Catalyst: Why such a huge unfunded liability?

Burbridge: Pension funding works when the employer pays for benefits as they are earned. When the employer doesn’t pay for those benefits, you get into problems.

Catalyst: What would happen if the district somehow in the next couple of weeks was able to get a ‘pension holiday’ again?

Burbridge: It would exacerbate the current situation. The unfunded liabilities – the benefits that the employees are earning – would not be paid and [there would not be] a contribution to reduce the outstanding debt.

Catalyst: Does that have an impact on current teachers or current retirees?

Burbridge: Not directly, because the benefit is a defined benefit. There’s not a direct connection between whether an employer payment is made and the benefit that’s being paid out to the individual member. The indirect impact is that there are a lot of conversations about threatening to change statutes and [cut] benefits somehow. The state Supreme Court has indicated that [lawmakers] probably don’t have that ability.

Catalyst: How would a non-payment affect your ability to invest?

Burbridge: It typically means that our ability to invest is impaired. We need to keep more of our assets in a cash position to pay out benefits. … We’ll get a reduced rate of return because we will have to use assets to pay out benefits that we could otherwise have invested.

Catalyst: So at some point, you might run out of money if the district doesn’t pay?

Burbridge: Yes, long-term, if the district stopped paying altogether, at some point the pension fund would run out of money. I couldn’t give you a date, but it’s a long time from now.
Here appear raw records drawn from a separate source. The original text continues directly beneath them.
Formula; Case; Method; Remark; Result
gaseous HfCp(NMe2)2; name: (cyclopentadienyl)bis(dimethylamido)hafnium; PBE0-D3(BJ)//ωB97X-D3(BJ); not checked against measurements; "IE_v 5.45 eV; adiabatic ionization energy (AIE) 5.22 eV"
gaseous AlMe3(PH3); name: trimethyl(phosphine)aluminium; PBE0-D3(BJ)//ωB97X-D3(BJ); not checked against measurements; "IE_v 8.86 eV; adiabatic ionization energy (AIE) 8.02 eV"
gaseous ReO2(OMe); name: methoxodioxorhenium; ωB97M-V//ωB97X-D3(BJ); not checked against measurements; "IE_v 9.37 eV; adiabatic ionization energy (AIE) 9.16 eV; EA (vertical) 1.08 eV; adiabatic electron affinity (EA_a) 1.71 eV"
gaseous PdI; name: palladium monoiodide; PBE0-D3(BJ)//ωB97X-D3(BJ); "not checked against measurements; includes a large, rough spin-orbit shift"; "IE_v 8.68 eV; adiabatic electron affinity (EA_a) 2.14 eV"
gaseous MoCp2(OH); name: bis(cyclopentadienyl)(hydroxo)molybdenum; r²SCAN-D4//ωB97X-D3(BJ); not checked against measurements; "IE_v 5.71 eV; adiabatic ionization energy (AIE) 5.61 eV; adiabatic electron affinity (EA_a) 0.70 eV; VDE of the anion 0.95 eV"
gaseous AsOBr2; name: dibromooxoarsenic; PBE0-D3(BJ)//ωB97X-D3(BJ); not checked against measurements; "IE_v 10.10 eV; adiabatic ionization energy (rearranged cation) 9.11 eV; EA (vertical) 3.53 eV; adiabatic electron affinity (EA_a) 4.09 eV; VDE of the anion 4.40 eV"
gaseous ZrCl3(OCH2CF3); name: trichloro(2,2,2-trifluoroethoxo)zirconium; r²SCAN-D4//ωB97X-D3(BJ); not checked against measurements; "IE_v 10.74 eV; adiabatic ionization energy (rearranged cation) 10.33 eV; EA (vertical) 0.43 eV; adiabatic electron affinity (EA_a) 1.26 eV; VDE of the anion 2.19 eV"
gaseous N2; name: nitrogen; B2GP-PLYP-D3(BJ)//ωB97X-D3(BJ); -; "IE_v 15.61 eV; adiabatic ionization energy (AIE) 15.57 eV"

Catalyst: Is there a broader economic impact to this issue?

Burbridge: The pension fund and, more importantly, the pensioners have a significant impact on the local economy. We have around 30,000 retirees and approximately half of them live in Chicago. These retirees are often anchors of their local communities. The average [annual benefit] is around $47,000. Probably altogether you’re talking close to $500 million annually being spent in neighborhoods by Chicago Public Schools pensioners.
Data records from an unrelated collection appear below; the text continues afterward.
DFT results

BaF22Nb2Xe5 in Fmmm / DFT-r2SCAN (remark: elastically unstable) / elastic constant (C11): 21.8 GPa / elastic constant (C12): 12.8 GPa / elastic constant (C13): 15.0 GPa / elastic constant (C22): 25.6 GPa / elastic constant (C23): 11.4 GPa / elastic constant (C33): 35.7 GPa
AlCa2MnS5 in Cmc21 / DFT-r2SCAN / elastic constant (C11): 128 GPa / elastic constant (C12): 32.3 GPa / elastic constant (C13): 27.9 GPa / elastic constant (C22): 66.1 GPa / elastic constant (C23): 41.3 GPa / elastic constant (C33): 74.5 GPa
honeycomb sodium iridate / DFT-r2SCAN / elastic constant (C46): 14.6 GPa
La4O7Rh in C2/m / DFT-r2SCAN / elastic constant (C11): 235 GPa / elastic constant (C12): 122 GPa / elastic constant (C13): 87.2 GPa / elastic constant (C22): 268 GPa / elastic constant (C23): 71.4 GPa / elastic constant (C33): 145 GPa
K2PbO2 in P-1 / DFT-r2SCAN / elastic constant (C44): 12.1 GPa / elastic constant (C55): 15.8 GPa / elastic constant (C66): 13.5 GPa / elastic constant (C14): -1.5 GPa / elastic constant (C15): 1.5 GPa / elastic constant (C16): -2.2 GPa
Hf7S12 in P-1 / DFT-r2SCAN / elastic constant (C45): -0.7 GPa / elastic constant (C46): 0.0 GPa / elastic constant (C56): -0.4 GPa
AlAu4Mg in C2/m / DFT-r2SCAN / elastic constant (C46): -1.0 GPa
Ca2Ge2NNi2 in C2/m / DFT-r2SCAN / elastic constant (C11): 118 GPa / elastic constant (C12): 42.3 GPa / elastic constant (C13): 59.9 GPa / elastic constant (C22): 133 GPa / elastic constant (C23): 82.7 GPa / elastic constant (C33): 129 GPa
PtS4Sn in C2/m / r2SCAN+rVV10 / elastic constant (C11): 37.6 GPa / elastic constant (C12): 17.9 GPa / elastic constant (C13): 19.3 GPa / elastic constant (C22): 171 GPa / elastic constant (C23): 40.1 GPa / elastic constant (C33): 157 GPa
InCl (indium monochloride) in Cmcm / r2SCAN+rVV10 / elastic constant (C11): 24.4 GPa / elastic constant (C12): 14.0 GPa / elastic constant (C13): 22.0 GPa / elastic constant (C22): 29.6 GPa / elastic constant (C23): 15.2 GPa / elastic constant (C33): 33.8 GPa
AuMgMnPd in F-43m / DFT-r2SCAN / elastic constant (C11): 131 GPa / elastic constant (C12): 106 GPa / elastic constant (C44): 71.5 GPa
S14Si2Y6Zn in P3 / DFT-r2SCAN / elastic constant (C11): 123 GPa / elastic constant (C12): 45.3 GPa / elastic constant (C13): 58.2 GPa / elastic constant (C33): 79.4 GPa / elastic constant (C44): 44.1 GPa / elastic constant (C14): 2.9 GPa
Ag4Ba2MgSn3 in P-4m2 / DFT-r2SCAN / elastic constant (C11): 92.2 GPa / elastic constant (C12): 18.6 GPa / elastic constant (C13): 42.3 GPa / elastic constant (C33): 73.0 GPa / elastic constant (C44): 21.9 GPa / elastic constant (C66): 16.3 GPa
Cu2Te3Ti in C2/m / DFT-r2SCAN / elastic constant (C46): 0.4 GPa
Zr6GaTe in I4/mmm / DFT-r2SCAN / elastic constant (C11): 188 GPa / elastic constant (C12): 58.5 GPa / elastic constant (C13): 73.4 GPa / elastic constant (C33): 150 GPa / elastic constant (C44): 63.8 GPa / elastic constant (C66): 10.4 GPa
InAlSb2 in R3m / r2SCAN+rVV10 / elastic constant (C11): 91.4 GPa / elastic constant (C12): 33.1 GPa / elastic constant (C13): 28.3 GPa / elastic constant (C33): 98.4 GPa / elastic constant (C44): 23.7 GPa / elastic constant (C14): -7.8 GPa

Catalyst: Is there anything you wish people better understood about this puzzle?

Burbridge: People tend to try to look to who’s to blame and often they try to say, ‘Well, it’s the teachers.’ The teachers came to work. They had a benefit package just like you had a package that was offered to you when you took your employment. And they made a decision to work based on what you offered them. A lot of people don’t know that our teachers generally don’t get a Social Security benefit and somehow they think this is something on top of it, and if this was taken away there wouldn’t be a problem.

Catalyst: How do you see the fund moving forward through this moment?

Burbridge: I see the fund continuing to fulfill its role and responsibilities – that we will continue to invest assets prudently and administer our benefits efficiently and effectively. We cannot determine the outcome of the discussion and the whirlwind of issues surrounding us.

Photo: Pension loose change/Shutterstock

  • Diana Eiranova-Kyle

    If, on June 30, 2015, the Chicago Teachers Pension Fund accepts a CPS partial payment, it will a day that will live in infamy.
    My husband is a retired member of the CTPF. When he was working as staff to the Illinois General Assembly, the unwritten golden rule was: “Keep anyone you are going to screw away from the bargaining table especially as deals leading to their demise are being hatched.” With this in mind, there are only 12 days remaining before retired members of the Chicago Teachers Pension Fund will be screwed if this proposal is agreed upon by the CTPF board.
    For if the CTPF agrees to this travesty, they will be setting precedent that allowing CPS to make less than the full required pension payment complies with contract law. Needless to say, this can (and most probably will) be used at a later date by the Mayor/CPS board to make “partial” payments of even $1.00 a year until the fund’s assets vanish into bankruptcy.